### INSTRUCTIONS FOR THE TASK
In the entries that follow, which lines hold the string "thin"? List them.

### GIVEN DATA
++++

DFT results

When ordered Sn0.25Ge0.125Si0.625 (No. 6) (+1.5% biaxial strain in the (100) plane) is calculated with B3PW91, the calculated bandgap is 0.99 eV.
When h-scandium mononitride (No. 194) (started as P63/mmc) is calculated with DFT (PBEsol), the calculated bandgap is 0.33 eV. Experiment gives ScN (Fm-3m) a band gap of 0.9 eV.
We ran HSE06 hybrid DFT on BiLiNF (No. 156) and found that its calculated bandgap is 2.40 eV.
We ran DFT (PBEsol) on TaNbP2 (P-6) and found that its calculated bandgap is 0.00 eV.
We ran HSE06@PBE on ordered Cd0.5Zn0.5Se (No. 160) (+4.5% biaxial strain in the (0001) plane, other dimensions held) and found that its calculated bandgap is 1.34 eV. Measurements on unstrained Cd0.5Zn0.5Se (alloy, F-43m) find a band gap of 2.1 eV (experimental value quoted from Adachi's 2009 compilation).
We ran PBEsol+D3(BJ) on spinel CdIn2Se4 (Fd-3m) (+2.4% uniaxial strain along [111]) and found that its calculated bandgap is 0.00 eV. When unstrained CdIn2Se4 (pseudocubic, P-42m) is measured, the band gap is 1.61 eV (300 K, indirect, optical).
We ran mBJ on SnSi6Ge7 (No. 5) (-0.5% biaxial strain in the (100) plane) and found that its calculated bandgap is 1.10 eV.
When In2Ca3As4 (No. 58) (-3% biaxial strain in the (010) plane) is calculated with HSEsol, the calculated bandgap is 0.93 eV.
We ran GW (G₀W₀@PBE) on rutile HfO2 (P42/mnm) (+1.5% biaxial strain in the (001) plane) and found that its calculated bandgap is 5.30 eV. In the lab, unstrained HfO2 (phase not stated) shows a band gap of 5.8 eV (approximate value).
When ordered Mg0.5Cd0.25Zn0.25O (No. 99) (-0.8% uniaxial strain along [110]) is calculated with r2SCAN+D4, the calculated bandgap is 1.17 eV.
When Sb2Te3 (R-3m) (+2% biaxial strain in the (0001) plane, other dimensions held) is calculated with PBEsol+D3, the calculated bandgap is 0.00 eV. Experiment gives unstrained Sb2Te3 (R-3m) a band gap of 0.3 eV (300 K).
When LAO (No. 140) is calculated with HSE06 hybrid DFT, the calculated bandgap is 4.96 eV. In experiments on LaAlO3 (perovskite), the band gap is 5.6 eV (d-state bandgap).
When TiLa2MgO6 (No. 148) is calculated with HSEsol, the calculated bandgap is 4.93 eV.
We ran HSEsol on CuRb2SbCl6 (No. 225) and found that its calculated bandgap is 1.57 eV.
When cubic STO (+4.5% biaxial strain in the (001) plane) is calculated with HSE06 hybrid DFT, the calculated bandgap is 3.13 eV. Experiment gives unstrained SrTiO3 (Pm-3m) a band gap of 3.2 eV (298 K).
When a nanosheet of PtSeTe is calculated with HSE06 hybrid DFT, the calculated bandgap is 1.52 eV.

++++

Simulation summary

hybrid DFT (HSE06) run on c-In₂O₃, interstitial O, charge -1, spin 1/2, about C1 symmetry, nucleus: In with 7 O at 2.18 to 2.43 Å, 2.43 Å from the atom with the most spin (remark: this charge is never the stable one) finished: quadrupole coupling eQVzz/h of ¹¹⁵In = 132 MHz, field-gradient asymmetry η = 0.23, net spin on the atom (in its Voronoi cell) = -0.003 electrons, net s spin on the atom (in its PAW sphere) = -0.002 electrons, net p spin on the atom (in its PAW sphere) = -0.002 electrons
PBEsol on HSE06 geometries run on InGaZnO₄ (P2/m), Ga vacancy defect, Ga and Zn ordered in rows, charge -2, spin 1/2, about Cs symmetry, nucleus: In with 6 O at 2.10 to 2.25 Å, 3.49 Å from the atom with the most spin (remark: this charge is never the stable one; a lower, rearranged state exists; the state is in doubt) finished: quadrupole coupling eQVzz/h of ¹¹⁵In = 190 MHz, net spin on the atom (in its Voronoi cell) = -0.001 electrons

++++

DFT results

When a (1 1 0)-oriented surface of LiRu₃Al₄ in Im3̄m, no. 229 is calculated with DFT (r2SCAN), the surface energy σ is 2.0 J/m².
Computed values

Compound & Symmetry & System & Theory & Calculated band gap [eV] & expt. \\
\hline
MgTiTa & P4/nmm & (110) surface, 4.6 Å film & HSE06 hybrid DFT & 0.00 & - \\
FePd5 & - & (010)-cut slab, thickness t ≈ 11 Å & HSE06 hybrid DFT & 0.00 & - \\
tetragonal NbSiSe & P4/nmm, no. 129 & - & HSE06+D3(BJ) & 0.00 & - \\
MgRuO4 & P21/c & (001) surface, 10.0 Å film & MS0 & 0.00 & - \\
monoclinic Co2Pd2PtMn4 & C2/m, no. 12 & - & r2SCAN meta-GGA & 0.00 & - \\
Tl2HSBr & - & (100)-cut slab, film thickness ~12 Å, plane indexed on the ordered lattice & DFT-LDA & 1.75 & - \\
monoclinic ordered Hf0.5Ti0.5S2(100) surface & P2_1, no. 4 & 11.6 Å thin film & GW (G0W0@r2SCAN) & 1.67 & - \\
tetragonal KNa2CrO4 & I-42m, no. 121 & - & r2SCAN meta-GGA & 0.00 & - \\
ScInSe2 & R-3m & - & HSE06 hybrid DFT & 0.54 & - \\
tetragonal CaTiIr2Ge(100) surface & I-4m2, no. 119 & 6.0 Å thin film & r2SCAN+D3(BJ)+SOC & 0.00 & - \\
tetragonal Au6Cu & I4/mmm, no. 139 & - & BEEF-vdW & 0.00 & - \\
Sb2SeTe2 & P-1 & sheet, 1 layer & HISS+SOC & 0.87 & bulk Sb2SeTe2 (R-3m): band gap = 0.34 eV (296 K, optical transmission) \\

++++

### RESULT
monoclinic ordered Hf0.5Ti0.5S2(100) surface & P2_1, no. 4 & 11.6 Å thin film & GW (G0W0@r2SCAN) & 1.67 & - \\
tetragonal CaTiIr2Ge(100) surface & I-4m2, no. 119 & 6.0 Å thin film & r2SCAN+D3(BJ)+SOC & 0.00 & - \\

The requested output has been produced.